As the meeting ended, assembly chairman Sibghatullah Mojeddedi told Karzai: "If you don't sign it, we will be disappointed." Karzai responded "Fine!" and left the stage.
Failure to clinch the deal could mean a full U.S. pullout, leaving Afghanistan to fight the Taliban insurgency on its own. U.S. troops have been in Afghanistan .. http://www.reuters.com/places/afghanistan?lc=int_mb_1001 .. since leading a drive to remove the Taliban in late 2001.
U.S. officials, including Secretary of State John Kerry and Defense Secretary Chuck Hagel, said the deal must be signed by year-end to begin preparations for a post-2014 presence.
Kerry said in a statement that the Loya Jirga's endorsement was a "compelling affirmation" and urged a signing of the agreement in "short order."
In his remarks, Karzai acknowledged there was little trust between him and U.S. leaders while saying signing the pact was broadly in Afghanistan's interests. Backing from the Jirga, handpicked by his administration, had been widely expected.
Most speakers were muted in their criticism of the thorniest issues in the document, including a U.S. request for immunity for its troops from Afghan law.
Critics say Karzai's recalcitrance on the date might reflect his desire to distance himself from any deal with the United States and avoid speculation that he has sold out to the West.
A former U.S. ambassador to Afghanistan, Ronald Neumann, said Karzai is known to use 11th hour demands to press for concessions from the United States during negotiations.
"He has to be the one ... to sign off on this loss of Afghan sovereignty. He knows intellectually that this is in Afghanistan's interest, but at the same time it's distasteful to him," Neumann said.
HE'S DONE IT AGAIN
The deal took a year to bash out and Karzai's about-face threw the entire process into doubt just hours after both sides announced they had agreed on its terms.
Even in Afghanistan, where some view the security agreement with the United States with contempt, many officials were unsettled.
Some believe Karzai is simply concerned that the United States and other Western countries may attempt to interfere in next year's presidential election. Having served two terms, he is ineligible to run again.

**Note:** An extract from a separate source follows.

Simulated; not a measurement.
{"formula": "KSrMnBr5", "space_group": "C2/c", "property": "relaxed structure and formation energy", "method": {"name": "r²SCAN+U+rVV10 (U = 1.7 eV on Mn)", "program": "dft", "known_error": "On oxides and halides with a U in our tests, it missed measured formation enthalpies by 0.03 eV per atom and volumes by 2% on average. Its competing phases and elements may have used any of our builds. Put on one zero, their energies agreed within 0.13 meV per atom in nine of ten, but about one magnetic run in fifty ended in another state."}, "notes": ["A learned potential took the relaxation's first steps, and DFT finished it. No distortion of lower symmetry was looked for, except any that an order of spins or orbitals brings, so the crystal may be unstable against one.", "The hull is built from a list of measured and predicted phases of these elements, in the same method. Most of those were relaxed by a learned potential and then loosely by DFT, which in a few left the potential's cell as it was.", "The energies of the metals with a U, and of O₂, F₂ and Cl₂, each have a shift that is fitted to measured formation enthalpies.", "A label such as Br1 counts that element's sites, in the structure's order.", "The formation energy is relative to bcc K, fcc Sr (ferromagnetic in r²SCAN+rVV10, unlike the real metal; the moments lower that metal by about 8 meV per Sr atom), Mn's fitted energy and solid Br₂.", "Our list of phases has no other structure of this formula, so none was compared.", "In our tests on five chlorides and bromides, the gap in r²SCAN with a U was up to 1.5 eV too narrow.", "r²SCAN+U+rVV10 can choose the wrong magnetic order, or give one to a crystal that really has none."], "caution": "Some of these results are doubtful; see the notes after them.", "values": {"formation_energy_eV_per_atom": -1.814, "energy_above_hull_meV_per_atom": 80, "band_gap_eV": 4.26, "gap_is_direct": true, "least_direct_gap_eV": 4.26, "density_g_per_cm3": 3.34, "volume_Å3_per_atom": 36.14, "magnetic_order": "ferromagnetic", "kind_of_order_is_decided_in_this_method": false, "net_moment_μB_per_formula_unit": 5.0, "dimensions_of_bonding": 3, "is_polar": false, "nearest_neighbours_Å": {"Mn–Br": 2.51, "Sr–Br": 2.93, "K–Br": 3.19}, "neighbours": {"K": "5 Br (1 at 3.19, 2 at 3.27 and 2 at 3.36 Å)", "Sr": "6 Br (2 at 2.93, 2 at 3.06 and 2 at 3.09 Å) [SrBr₆ octahedron, angles 82 to 98°]", "Mn": "4 Br (2 at 2.51 and 2 at 2.53 Å) [MnBr₄ tetrahedron, angles 104 to 115°]", "Br1": "2 Sr at 2.93 Å and 1 K at 3.19 Å", "Br2": "1 Mn at 2.51 Å, 1 Sr at 3.06 Å and 1 K at 3.27 Å", "Br3": "1 Mn at 2.53 Å, 1 Sr at 3.09 Å and 1 K at 3.36 Å"}, "lowest_mixture_of_other_formulas": [{"formula": "KSr2Br5", "space_group": "P2_1/c", "share_of_atoms": 0.5, "formation_energy_eV_per_atom": -2.334, "structure_is_from": "the Materials Project"}, {"formula": "KMnBr3", "space_group": "Pnma", "share_of_atoms": 0.312, "formation_energy_eV_per_atom": -1.572, "structure_is_from": "the Materials Project"}, {"formula": "MnBr2", "space_group": "P-3m1", "share_of_atoms": 0.188, "formation_energy_eV_per_atom": -1.259, "structure_is_from": "the Materials Project"}], "energy_above_that_mixture_meV_per_atom": 80}, "structure": {"cell": {"a": 9.45, "b": 12.79, "c": 10.339, "beta": 112.25}, "sites": [["K", "4e", 0, 0.3571, 0.25], ["Sr", "4a", 0, 0, 0], ["Mn", "4e", 0, 0.6817, 0.25], ["Br", "4e", 0, 0.1075, 0.25], ["Br", "8f", 0.1387, 0.2075, 0.6361], ["Br", "8f", 0.1678, 0.4344, 0.9466]], "relaxed_in": "r²SCAN+U+rVV10 (U = 1.7 eV on Mn)", "before_relaxation": {"source": "a calculated one from the Alexandria database", "space_group": "C2/c", "cell": {"a": 9.723, "b": 12.943, "c": 10.797, "beta": 113.15}, "sites": [["K", "4e", 0, 0.3491, 0.25], ["Sr", "4a", 0, 0, 0], ["Mn", "4e", 0, 0.6812, 0.25], ["Br", "4e", 0, 0.0984, 0.25], ["Br", "8f", 0.1285, 0.2095, 0.6358], ["Br", "8f", 0.1672, 0.4376, 0.9318]]}}, "notes_on_the_results": {"notes": ["The lowest orders that were compared lie within 1 meV per magnetic atom of each other, so in this method the crystal would order only below about 10 K, if at all, unless other pairs of spins couple more strongly.", "Through its 6 Br, Sr shares corners with 2 Sr (Sr–Br–Sr 124°) and 4 Mn. Through its 4 Br, Mn shares corners with 4 Sr. That count leaves out K.", "The magnetic order is undecided, since the lowest states are too close to rank with confidence.", "The gap depends on the order: in r²SCAN+U+rVV10 and on the same k-points, another state, with opposed spins and no net moment, has a gap that is 0.26 eV wider.", "Occupations of the d shells' natural orbitals, out of 1 for each spin, with U = 1.7 eV on Mn: Mn, majority 1.00 × 5 and minority 0.08, 0.07 × 2, 0.04, 0.03.", "The band gap is direct, at Γ. Both edges of the gap belong to the majority spin."]}, "run_times": {"relaxation_and_ground_state": ["The learned potential PET-OMat, first guess at the structure, which DFT may not use (16 atoms): 11 s on 4 vCPUs (AMD EPYC).", "r²SCAN+U+rVV10 single point, 13 runs (spin-polarised): from 7 s to 25 s (both of those: 32 atoms, 12 k-points, light settings) on 16 vCPUs, summing to 2.9 min.", "r²SCAN+U+rVV10 single point (16 atoms, 16 k-points, spin-polarised, light settings): 19 s on 4 vCPUs (Intel Xeon).", "r²SCAN+U+rVV10 relaxation, 3 runs (16 atoms, spin-polarised): from 17 s to 38 s (both of those: 84 k-points, 2 steps) on 16 vCPUs, summing to 82 s.", "r²SCAN+U+rVV10 single point with band energies, 2 runs (16 atoms, 84 k-points, spin-polarised): 18 s (bands at 54 k-points) and 23 s (bands at 5 k-points) on 16 vCPUs.", "Together these used 81 vCPU-minutes."]}}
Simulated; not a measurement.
{"formula": "InGa3As4", "space_group": "P-43m", "property": "point defect", "of": {"defect": "interstitial H"}, "method": {"name": "DD-RSH-CAM supercell at one k-point, with the atoms held where r²SCAN+rVV10 left them after a search in PBEsol, and corrected for its size", "program": "VASP 6.6.1, with our DFT code for the band gap and the permittivities, and pydefect 0.10.1 for the correction", "known_error": "Hydrogen's levels were 0.13 eV from measured ones on average in eight semiconductors."}, "notes": ["Charges from +1 to −1 were calculated, in a supercell of 48 atoms whose images lie 10.0 Å apart. There, at one mean-value k-point, away from Γ, VASP relaxed ten defect structures with PBEsol, and then, with r²SCAN+rVV10, the best at each charge that the defect held. A relaxation stops, often at its first step in the second functional, once it is predicted to gain under 4 meV more in the first or 8 meV in the second, and that gain is counted. One that runs out of steps may have up to 50 meV left. The size correction (after Kumagai and Oba) uses a static permittivity of 14.3.", "Only its likeliest places were calculated, so a lower one may have been missed. Only the nearest neighbours are listed, so longer bonds may be left out."], "caution": "The crystal's structure or ground state is in some doubt; see the notes after the results.", "structure": {"cell": {"a": 5.757}, "sites": [["In", "1a", 0, 0, 0], ["Ga", "3c", 0, 0.5, 0.5], ["As", "4e", 0.2596, 0.2596, 0.2596]], "relaxed_in": "r²SCAN+rVV10", "starting_structure": "an ordered model of a disordered alloy, made by putting other elements into a structure from the Materials Project or the Crystallography Open Database and relaxing it with the learned potential PET-OMat"}, "values": {"host_band_gap_eV": 1.14, "stable_charges": [1, -1], "transition_levels": [{"charges": "+1/-1", "above_valence_band_eV": 0.94, "below_conduction_band_eV": 0.19}]}, "ground_state": {"method": "r²SCAN+rVV10", "program": "our DFT code", "energy_above_hull_meV_per_atom": 20, "magnetic_order": "none"}, "notes_on_the_results": {"notes": ["VASP then ran DD-RSH-CAM on three of the defect's structures and on the perfect cell, with the atoms held. Those are the states that were stable in r²SCAN or might become so, and the hybrid hasn't tested any other charge. The valence-band top is the perfect cell's highest level, moved by r²SCAN's step from its k-point to the true top, and the gap of 1.1 eV is DD-RSH-CAM's by our DFT code. DD-RSH-CAM's share of exact exchange falls from 100% at short range to 8% at long range, which is the inverse of the crystal's electronic permittivity, and is half way between at 0.4 Å.", "As the Fermi level rises through the gap, the defect's charge goes from +1 to −1. (+1/−1) lies 0.94 eV above the valence-band top and 0.19 eV below the conduction-band bottom. It takes more than one electron at once (negative U), and there the charge 0 lies 0.19 eV higher by a hydrogen-like estimate.", "Counting from the valence-band top, the study from r²SCAN+rVV10's energies, in HSE06's gap of 1.0 eV, has (+1/−1) at 0.78 eV. That puts (+1/−1) 0.22 eV below HSE06's conduction-band bottom.", "At a charge of +1, it has 1 As at 1.56 Å and 1 Ga at 1.88 Å. At a charge of −1, it has 1 Ga at 1.63 Å.", "The remaining notes are on the crystal's structure and ground state.", "At its size, the gap in r²SCAN+rVV10 is typically 20 to 40% too narrow, by our tests, and can be under half the real one."]}, "run_times": {"this_property": ["Our DFT code, r²SCAN DFPT permittivity and Born charges with their ground state (8 atoms, 256 k-points, 256-point k-mesh for the density and further k-points of its own for the field's response): 20 s on 16 vCPUs (AMD EPYC).", "Our DFT code, RPA@r²SCAN dielectric matrix at one q-point with its ground state (8 atoms, 4 k-points, 796 empty bands, 150 eV screening cutoff): 10 s on 16 vCPUs (AMD EPYC).", "Our DFT code, DD-RSH-CAM single point (8 atoms, 5×5×5 k-mesh): 31 s on 16 vCPUs (AMD EPYC).", "Our DFT code, DD-RSH-CAM's screened stand-in single point with band energies (8 atoms, 5×5×5 k-mesh, bands at 1 k-point): 34 s on 16 vCPUs (AMD EPYC).", "Our DFT code, r²SCAN single point, 2 runs (8 atoms): 5 s (54 k-points) and 7 s (256 k-points) on 4 vCPUs (AMD EPYC).", "Our DFT code, r²SCAN single point with band energies, 3 runs (8 atoms): from 5 s (128 k-points, bands at 2 k-points) to 11 s (128 k-points, bands at 48 k-points) on 4 vCPUs (AMD EPYC), summing to 21 s.", "Our DFT code, HSE06 single point with band energies (8 atoms, 5×5×5 k-mesh, bands at 1 k-point): 36 s on 16 vCPUs (AMD EPYC).", "Our DFT code, r²SCAN DFPT Γ-point phonons, permittivity and Born charges with their ground state (8 atoms, 256 k-points, 256-point k-mesh for the density and further k-points of its own for the field's response): 33 s on 16 vCPUs (AMD EPYC).", "pydefect, finite-size charge corrections, 12 runs: 2 to 4 s each on 4 vCPUs (AMD EPYC), summing to 29 s.", "Its runs, timed or not, include those on the perfect crystal, and the semilocal search for the defect's structures."]}}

By withholding his signature until after the vote, Karzai could also use ratification as leverage to ensure the United States does not try to back a candidate not to his liking.
Opposition leader Abdullah Abdullah, who dropped out of a run-off against Karzai in the 2009 elections, citing concerns about fraud, was among those who shared this suspicion.
"What he is asking for is a guarantee about the elections and most probably his favourite candidate," Abdullah told Reuters.
Karzai accused the international community of meddling during the 2009 election that he won, saying they had tried to encourage Afghans to vote for an opposition candidate.
Others were concerned that Karzai's reluctance to sign the agreement could jeopardise Afghanistan's relations with its international allies and its economic future.
"If we keep talking about signing the agreement after the election, we will lose our biggest ally," said Freshta Amini, an MP from southwestern Nimroz province. But some Loya Jirga members supported Karzai's comment about delaying ratification.
"If the Americans want to sign this pact with Afghanistan, then they should also respect our demands for a transparent election, and peace and security in the country," said Farid Alokozai, provincial council chief in Wardak, outside Kabul.
One cabinet minister close to Karzai said many members of the president's team were unhappy with his decision.
"There are people who want this pact to be signed immediately after the Loya Jirga. But there are spoilers too, who have a lot of influence over the president."